According to the text about Lemaire below, in which two subjects did he graduate from the Paris Conservatory?

*** Text shown ***

Lemaire was born in
Aire-sur-la-Lys and entered the
Paris Conservatory in 1855, graduating in flute and composition in 1863. By 1867 he had become Deputy Music Master for the Infantry of the Imperial Guard. When Naser al-Din Shah visited Paris, he admired the French military bands that had welcomed him. At the time Iranian military music had used only traditional drums (
naqareh) and trumpets (
karnay). On his return to Iran in 1867 the
shah asked his ambassador to France, Hassan-Ali Garrussi, to hire a French musician to reorganize his military orchestras along Western European lines.

*** End of Text shown ***
*** Supplied data ***

5.71, 44.34], [-1.95, 3.21, 44.53], [-11.8, 2.54, 43.1], [-11.8, 0.04, 43.05], [-11.8, 5.79, 40.64], [-11.8, 3.28, 40.69], [-9.83, 2.54, 39.32], [-9.83, 0.04, 39.27], [-1.95, 5.79, 36.86], [-1.95, 3.28, 36.91], [-11.8, 2.54, 35.54], [-11.8, 0.04, 35.48], [-11.8, 5.79, 33.07], [-11.8, 3.28, 33.13], [-9.83, 2.48, 31.85], [-9.84, 6.47, 31.66], [-1.94, 5.77, 29.22], [-1.94, 3.28, 29.5], [-11.81, 2.33, 28.32], [-11.81, 6.41, 27.72], [-3.92, 5.3, 47.59], [-3.92, 3.07, 48.46], [-1.94, 2.53, 47.03], [-1.94, 6.49, 46.74], [-5.89, 5.71, 44.34], [-5.89, 3.21, 44.53], [-3.92, 2.54, 43.1], [-3.92, 0.04, 43.05], [-3.92, 5.79, 40.64], [-3.92, 3.28, 40.69], [-1.95, 2.54, 39.32], [-1.95, 0.04, 39.27], [-5.89, 5.79, 36.86], [-5.89, 3.28, 36.91], [-3.92, 2.54, 35.54], [-3.92, 0.04, 35.48], [-3.92, 5.79, 33.07], [-3.92, 3.28, 33.13], [-1.95, 2.47, 31.85], [-1.94, 6.47, 31.66], [-5.89, 5.81, 29.07], [-5.89, 3.3, 29.41], [-3.89, 2.4, 28.23], [-3.81, 6.46, 27.72], [-7.86, 5.3, 47.59], [-7.86, 3.07, 48.46], [-5.89, 2.53, 47.03], [-5.89, 6.49, 46.74], [-9.83, 5.71, 44.34], [-9.83, 3.21, 44.53], [-7.86, 2.54, 43.1], [-7.86, 0.04, 43.05], [-7.86, 5.79, 40.64], [-7.86, 3.28, 40.69], [-5.89, 2.54, 39.32], [-5.89, 0.04, 39.27], [-9.83, 5.79, 36.86], [-9.83, 3.28, 36.91], [-7.86, 2.54, 35.54], [-7.86, 0.04, 35.48], [-7.86, 5.79, 33.07], [-7.86, 3.28, 33.13], [-5.89, 2.48, 31.79], [-5.89, 6.47, 31.59], [-9.84, 5.78, 29.21], [-9.85, 3.28, 29.49], [-7.89, 2.4, 28.22], [-7.97, 6.46, 27.73]], "largest_force_eV_per_A": 0.074}, "run_times": ["structure search with the learned potential PET-MAD and D3 (216 atoms): 385 s on 16 vCPUs (AMD EPYC).", "r²SCAN+rVV10 potentials and edges of a bulk crystal in our DFT code, 2 runs (4 to 6 atoms): 4 to 5 s each on 16 vCPUs (AMD EPYC, Intel Xeon).", "HSE06 band edges of a bulk crystal in our DFT code, 2 runs (4 to 6 atoms): 6 to 23 s each on 16 vCPUs (AMD EPYC, Intel Xeon).", "r²SCAN+rVV10 relaxation of a slab in our DFT code, 3 runs (72 to 216 atoms): 66 to 1,102 s each on 16 vCPUs (AMD EPYC).", "r²SCAN+rVV10 single point of a slab in our DFT code, 3 runs (72 to 216 atoms): 40 to 369 s each on 16 vCPUs (AMD EPYC)."]}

*** End of Supplied data ***

### Result of this exercise
Flute and composition.